I was mildly familiar with Rivers. I recall hearing her joke about her late husband’s suicide, not understanding what could be even remotely funny about such a tragic event. Her brand of humor, which seemed cruel to me, did not make me a fan. What was it about this octogenarian “mean girl” who in death seemed to captivate the nation and beyond? Why, in these politically correct times, were all these accolades being thrust upon the woman who once said when referring to the 2013 inauguration of President Barack Obama, “If I want to see millions of smiling black people, I’ll set up a camera in the hallway outside Kim Kardashian’s bedroom!”
I wondered why this comedienne, at 81 years old, was now trending on Twitter. I did a bit of research to see what others may have recognized in this woman that I failed to see. Why were adjectives such as “legendary” and “iconic” being used to describe a woman who built a career on mocking and ridiculing celebrities and their vulnerabilities? Some of her most controversial comments include: “I was just reading about the new Lindsay Lohan diet, which is all liquid. 80 proof,” (referring to Adele) “What’s her song, ‘Rolling in the Deep’? She should add fried chicken,” and (referring to the daughter of Kim Kardashian and Kanye West), “That baby is ugly … I’ve never seen a six-month-old so desperately in need of a waxing.”

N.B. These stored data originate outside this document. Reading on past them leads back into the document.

Compound  Symmetry  System  Method  Remark  Result  measured
TaSe2  P-6m2  O substituting for Se (site 3 of 4), 3.12% O  r2SCAN+rVV10  doubtful: the cells may differ in a second way, such as a distortion that only some of them made, so their differences needn't come from the stated change  density of states within about 0.4 eV of the Fermi energy 0.591 states/eV per atom  -
AlAuS2  C2/m  -  r2SCAN+SOC  -  cell volume per atom 19.3 A^3/atom  -
Sr4Pb4S4TeSe3  R3m  -  WC  doubtful: it includes the strain energy of another functional's geometry  mixing energy relative to SrPbSSe and SrPbSTe in the R3m structure 9.429 meV/atom  -
Ir6TaZr  P4/mmm  neutral Ir antisite on the Zr site, pure-element reservoirs, 32-atom supercell  GGA-PBEsol  -  formation enthalpy 4.00 eV  -
Al4Ca2CuGa3  C222  Ga-site Hg (5-fold site), 1 in every 9 substituted  PET-MAD-S 1.6 (machine-learned potential)  -  ΔE_sub 0.21 eV  -
Ir7SbSi10  P1  well-separated dopants  HISS  doubtful: the cells may differ in a second way, such as a distortion that only some of them made, so their differences needn't come from the stated change  density of states within about 0.4 eV of the Fermi energy 0.153 states/eV per atom  -
AgScSn  P-6m2  (11-20) slab, 9.3 Å thick film  r²SCAN  -  average nearest-neighbor distance 2.870 Å; slab thickness between the outermost nuclei 7.372 Å; shortest interatomic distance d_min 2.691 Å  -
HgZn4S3Se2  Imm2  -  HISS  -  electron effective mass 0.17 m0  -
AlBaGaS3Se  Aem2  -  PET-OMAD-S+D3(BJ) (machine-learned potential)  -  Voigt–Reuss–Hill shear modulus 18.68 GPa; polycrystalline Young's modulus (Hill) 47.89 GPa; ω_max(Γ) of the simulation cell 459.1 cm^-1; mixing energy relative to BaGaAlS4 and BaGaAlSe4 in the P4/nbm structure 4.249 meV/atom; VRH Poisson's ratio 0.282; polycrystalline longitudinal sound velocity 3.942 km s⁻¹  -
GaAlSe3  R3c  neutral Ga vacancy, 30-atom cell  WC  -  computed gap between the highest occupied and lowest unoccupied levels 0.000 eV  -
Pd5Ti3  P4/mmm  Pd-site Cd (next to 5 Pd and 5 Ti), 5% Cd doping  r2SCAN+SOC  -  density of states within about 0.4 eV of the Fermi energy 0.697 states/eV per atom  -
F6LiRu  P312  neutral interstitial Xe atom, 24-site supercell  M11  doubtful  computed width of the largest electronic gap close to EF 7.678 eV  -
GeS2Se4Sn2  P3m1  Sn-site Bi (next to 3 S and 3 Se), 1 in every 8 substituted  HSE06+D3(BJ)  doubtful: it includes the strain energy of another functional's geometry  ΔE_sub 1.56 eV  -
germanium diiodide  R-3m  -  HSE06  -  computed Eg^dir 2.618 eV; directionally averaged hole effective mass (harmonic mean) 1.461 m0  GeI2 (P-3m1): band gap 2.59 eV (optical measurement)
Bi2ClEuO4  P4/mmm  neutral Bi antisite on the Eu site, pure-element reservoirs, 32-atom supercell  GGA-PBEsol  -  formation enthalpy 4.83 eV  -
Ba2CaSrTe4  P2/m  Te-site Br (next to 3 Ba, 2 Ca and 1 Sr), 1 in every 16 substituted  HSE06  -  computed width of the largest electronic gap close to EF 2.250 eV; computed gap between the highest occupied and lowest unoccupied levels 0.000 eV  -
AlIn2P3  Cm  (010) slab, 6.1 Å thick film  PBEsol+D3(BJ)  -  electron affinity χ 4.88 eV  -
AgCd2GaS4  Pmn21  -  RS-DDH  -  computed width of the largest electronic gap close to EF 2.409 eV; computed gap between the highest occupied and lowest unoccupied levels 2.409 eV  optical gap 2.15 eV (orthorhombic, 300 K)
FrHgLiSe2  I-4m2  -  GGA-PBEsol  -  enthalpy of formation -0.89 eV per atom  -
InCu5  Pm  -  r²SCAN  -  lattice constant a 2.779 Å; lattice constant b 4.224 Å; c-axis lattice parameter 6.901 Å; D_calc 9.049 g/cm3; average nearest-neighbor distance 2.521 Å; mean nearest-neighbour (NN) distance of indium for a coordination number of 12 2.720 Å  -
C7Hf6Nb  R-3m  neutral vacant Hf site (site 2 of 3), 42-site supercell  OFR2  -  density of states within about 0.4 eV of the Fermi energy 0.277 states/eV per atom  -
GaNiPd  P4/nmm  Pd-site Fe, 1 in every 8 substituted  PET-OMat-S (machine-learned potential)  -  ΔE_sub 1.40 eV  -
NbAuSe2  P63/mmc  -  PET-OMAD-S (machine-learned potential)  -  Voigt–Reuss–Hill shear modulus 31.34 GPa; polycrystalline Young's modulus (Hill) 84.40 GPa; elastic modulus C11 112.1 GPa; elastic modulus C12 48.13 GPa; elastic modulus C13 69.87 GPa; elastic modulus C33 330.1 GPa  -
B2BeC2  Pmmn  neutral Be antisite on the B site (site 3 of 3), pure-element reservoirs, 40-atom supercell  GGA-PBEsol  -  formation enthalpy 2.72 eV  -
Ti3W4  Fmm2  (100) slab, 7.9 Å thick film  PET-OMat-S (machine-learned potential)  -  surface energy per unit area 2.70 J/m^2  -
AuNSr2  R3m  -  LDA  -  directionally averaged hole effective mass (harmonic mean) 2.689 m0  -
Ge2RuZr2  P4/mbm  (100) slab, 9.7 Å thick film  HSE06  -  computed band gap 0.00 eV  -
AgBiCuF8  Cm  -  rev-vdW-DF2  -  enthalpy of formation -1.70 eV per atom  -
In2Mg3Pd4  P-3m1  neutral Mg antisite on the In site, pure-element reservoirs, 36-atom supercell  PET-OMat-S (machine-learned potential)  -  formation enthalpy -0.20 eV  -
α-tungsten trioxide  P4/nmm  W-site Hf, 25% Hf doping  WC  doubtful: the run may have ended in a false, metastable or unconverged electronic or spin state  computed width of the largest electronic gap close to EF 1.566 eV; computed gap between the highest occupied and lowest unoccupied levels 0.000 eV  WO3 (P21/c): band gap 2.8 eV (n-type)
Li4H16As3PC4O12  P1  -  r2SCAN+rVV10  -  cell volume per atom 10.2 A^3/atom  -
Rb2MgHF3  -  (100) film, about 10 Å thick ({100} on the underlying tetragonal axes), with K for the outermost Rb  HSEsol  -  E_vac − E_VBM 5.61 eV  -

The Barnard graduate grew up as the daughter of Russian-Jewish immigrants. An initial dream of becoming a serious actress detoured when she realized her unremarkable appearance and ability to make people laugh might make her better suited for comedy. With contemporaries like Lenny Bruce, Woody Allen and Bill Cosby, she was a pioneer in the world of female caustic comics, paving the way for the likes of Kathy Griffin, Sarah Silverman and Chelsea Handler. Her big break came in 1965 when she caught the eye of former “Tonight Show” host Johnny Carson. She would go on to become the only regular replacement host for Carson in the 1980s. An offer to host her own late-night talk show caused Carson to shun her. She often cited the failure of her talk show, canceled after less than one year, and her rift with Carson as contributing factors to the depression that led to her husband’s 1987 suicide.
Following a career slump, Rivers reinvented herself, most notably on the red carpet dishing and dissing fashion with her daughter Melissa, and most recently as a host of the E! show “Fashion Police.”
Despite her caustic and often cruel observations, Rivers was a beloved figure. While many, including myself and Jennifer Lawrence, who stated that Rivers’ “Fashion Police” teaches young people “that it’s OK to point at people and call them ugly and call them fat” may have been offended by her brand of humor, one can only imagine that River’s response would be her other famous catch phrase, “Oh, grow up!”